SAN ANTONIO, TX - JANUARY 15: Ja Morant #12 of the Memphis Grizzlies tries to dunk over Victor Wembanyama #1 of the San Antonio Spurs in the second half at Frost Bank Center on January 15, 2025 in San Antonio, Texas. NOTE TO USER: User expressly acknowledges and agrees that, by downloading and or using this photograph, User is consenting to terms and conditions of the Getty Images License Agreement. (Photo by Ronald Cortes/Getty Images)
Ronald Cortes/Getty Images

On Wednesday night, with a little more than two minutes left to play between the Memphis Grizzlies and San Antonio Spurs, Ja Morant turned down a Desmond Bane screen, drove left, saw Victor Wembanyama rotating over from the far corner, and authored the highlight of the NBA season. Wemby, both gangly hands extended skyward, could only watch as Morant cocked back and dunked it right in his face.
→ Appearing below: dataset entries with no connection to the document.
Relaxed surfaces of Zr4NbGa3 (I4/mcm)

Miller indices refer to the conventional cell with roughly a = 10.8 Å, c = 5.3 Å. A slab's termination, or an adsorbate's site, needn't be the most stable one. Unless it was free, the lattice is the bulk crystal's, which may come from another functional.

A (100) slab (12 Ga, 4 Nb and 16 Zr atoms), relaxed in r2SCAN:
32
Lattice="5.3174 0 0 0 10.7806 0 0 0 25.1596" pbc="T T F"
Zr 0 0.887 7.673
Zr 2.659 9.893 7.673
Ga 0 3.584 8.295
Ga 2.659 7.196 8.295
Zr 2.659 2.41 8.88
Zr 0 8.37 8.88
Ga 1.329 0 9.946
Ga 3.988 0 9.946
Nb 1.329 5.39 9.883
Nb 3.988 5.39 9.883
Zr 0 2.345 10.791
Zr 2.659 8.436 10.791
Ga 2.659 3.666 11.546
Ga 0 7.114 11.546
Zr 2.659 0.866 12.33
Zr 0 9.915 12.33
Zr 0 4.525 12.83
Zr 2.659 6.256 12.83
Ga 0 1.724 13.614
Ga 2.659 9.057 13.614
Zr 2.659 3.045 14.369
Zr 0 7.735 14.369
Ga 1.329 5.39 15.214
Ga 3.988 5.39 15.214
Nb 1.329 0 15.277
Nb 3.988 0 15.277
Zr 0 2.98 16.28
Zr 2.659 7.801 16.28
Ga 2.659 1.806 16.864
Ga 0 8.975 16.864
Zr 2.659 4.503 17.487
Zr 0 6.278 17.487

A (100) slab with OH added as an adsorbate (24 Ga, 1 H, 8 Nb, 1 O and 32 Zr atoms, net moment 0.4 μB), relaxed in r2SCAN with the first 32 atoms held:
66
Lattice="10.6348 0 0 0 10.7806 0 0 0 25.1596" pbc="T T F"
Zr 0 0.887 6.423
Zr 5.317 0.887 6.423
Zr 2.659 9.893 6.423
Zr 7.976 9.893 6.423
Ga 0 3.584 7.045
Ga 5.317 3.584 7.045
Ga 2.659 7.196 7.045
Ga 7.976 7.196 7.045
Zr 2.659 2.41 7.63
Zr 7.976 2.41 7.63
Zr 0 8.37 7.63
Zr 5.317 8.37 7.63
Nb 1.329 5.39 8.633
Nb 3.988 5.39 8.633
Nb 6.647 5.39 8.633
Nb 9.305 5.39 8.633
Ga 1.329 0 8.696
Ga 3.988 0 8.696
Ga 6.647 0 8.696
Ga 9.305 0 8.696
Zr 0 2.345 9.541
Zr 5.317 2.345 9.541
Zr 2.659 8.436 9.541
Zr 7.976 8.436 9.541
Ga 2.659 3.666 10.296
Ga 7.976 3.666 10.296
Ga 0 7.114 10.296
Ga 5.317 7.114 10.296
Zr 2.659 0.866 11.08
Zr 7.976 0.866 11.08
Zr 0 9.915 11.08
Zr 5.317 9.915 11.08
Zr 0.002 4.526 11.597
Zr 5.313 4.523 11.583
Zr 2.655 6.256 11.598
Zr 7.979 6.257 11.582
Ga 0.005 1.716 12.362
Ga 5.322 1.722 12.364
Ga 2.654 9.065 12.356
Ga 7.972 9.057 12.363
Zr 7.985 3.048 13.119
Zr 2.659 3.053 13.11
Zr 5.309 7.731 13.117
Zr 10.628 7.73 13.106
Nb 1.333 -0.001 14.049
Nb 3.983 0.001 14.028
Nb 6.649 0 14.026
Ga 1.331 5.395 14.003
Ga 3.983 5.378 13.989
Ga 6.647 5.39 13.95
Ga 9.305 5.401 13.986
Nb 9.31 10.773 14.031
Zr 0 2.982 14.997
Zr 5.334 2.964 15.028
Zr 2.671 7.819 14.982
Zr 7.961 7.817 15.027
Ga 2.674 1.839 15.613
Ga 7.982 1.801 15.619
Ga 10.633 8.933 15.611
Ga 5.318 8.975 15.62
Zr 7.938 4.501 16.226
Zr 5.345 6.274 16.225
Zr 2.63 4.528 16.321
Zr 0.013 6.25 16.316
O 1.364 5.471 17.814
H 1.764 6.058 18.466

A (100) slab with OH added as an adsorbate (24 Ga, 1 H, 8 Nb, 1 O and 32 Zr atoms, net moment 1.5 μB), relaxed in r2SCAN with the first 32 atoms held:
66
Lattice="10.6348 0 0 0 10.7806 0 0 0 25.1596" pbc="T T F"
Zr 0 0.887 6.423
Zr 5.317 0.887 6.423
Zr 2.659 9.893 6.423
Zr 7.976 9.893 6.423
Ga 0 3.584 7.045
Ga 5.317 3.584 7.045
Ga 2.659 7.196 7.045
Ga 7.976 7.196 7.045
Zr 2.659 2.41 7.63
Zr 7.976 2.41 7.63
Zr 0 8.37 7.63
Zr 5.317 8.37 7.63
Nb 1.329 5.39 8.633
Nb 3.988 5.39 8.633
Nb 6.647 5.39 8.633
Nb 9.305 5.39 8.633
Ga 1.329 0 8.696
Ga 3.988 0 8.696
Ga 6.647 0 8.696
Ga 9.305 0 8.696
Zr 0 2.345 9.541
Zr 5.317 2.345 9.541
Zr 2.659 8.436 9.541
Zr 7.976 8.436 9.541
Ga 2.659 3.666 10.296
Ga 7.976 3.666 10.296
Ga 0 7.114 10.296
Ga 5.317 7.114 10.296
Zr 2.659 0.866 11.08
Zr 7.976 0.866 11.08
Zr 0 9.915 11.08
Zr 5.317 9.915 11.08
Zr 0.007 4.525 11.584
Zr 5.317 4.52 11.579
Zr 2.667 6.263 11.583
Zr 7.984 6.261 11.571
Ga 0.011 1.729 12.366
Ga 5.314 1.718 12.368
Ga 2.653 9.05 12.38
Ga 7.971 9.057 12.353
Zr 2.661 3.043 13.137
Zr 7.98 3.039 13.111
Zr 0.006 7.74 13.128
Zr 5.315 7.74 13.12
Ga 6.667 5.385 13.936
Nb 9.294 0.014 14.003
Ga 1.326 5.389 13.956
Ga 4.005 5.399 13.966
Ga 9.294 5.398 13.953
Nb 1.334 10.775 14.039
Nb 3.975 10.77 14.038
Nb 6.633 10.762 14.029
Zr 0.008 3.015 15.035
Zr 5.343 2.976 15.028
Zr 7.932 7.836 15.003
Zr 2.635 7.78 15.06
Ga 2.667 1.819 15.64
Ga 7.986 1.79 15.614
Ga 5.257 8.955 15.647
Ga 10.545 9.002 15.606
Zr 2.699 4.538 16.204
Zr 7.99 4.479 16.238
Zr 5.444 6.252 16.218
Zr 10.583 6.329 16.213
O 1.954 6.421 17.126
H 2.189 6.87 17.945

Morant strutted past the basket toward the crowd with his chest puffed out, knowing nobody on the planet, let alone in the arena, could say shit to him, for he'd just conquered the supposedly unconquerable. Wembanyama himself held his arms to the sky, as if to say Even if I got smoked, I made the correct play. Both players are in the right.

The frame placed around this highlight is that it "did not count," which is only true in the technical sense: San Antonio's Stephon Castle was whistled for jostling Morant a fraction of a second before the dunk, the referee pointed to the sideline, and there is no official record of a field goal attempt in the books. However, I would argue that the cinematic value of the dunk not only survives its technical nonexistence, but is meaningfully enhanced by it. Both Morant and Wembanyama agreed to the terms of engagement. Neither party half-assed their role. Morant tried to drop a dunk on Wemby like a meteor from the heavens and the Frenchman tried to erase Morant from the skies.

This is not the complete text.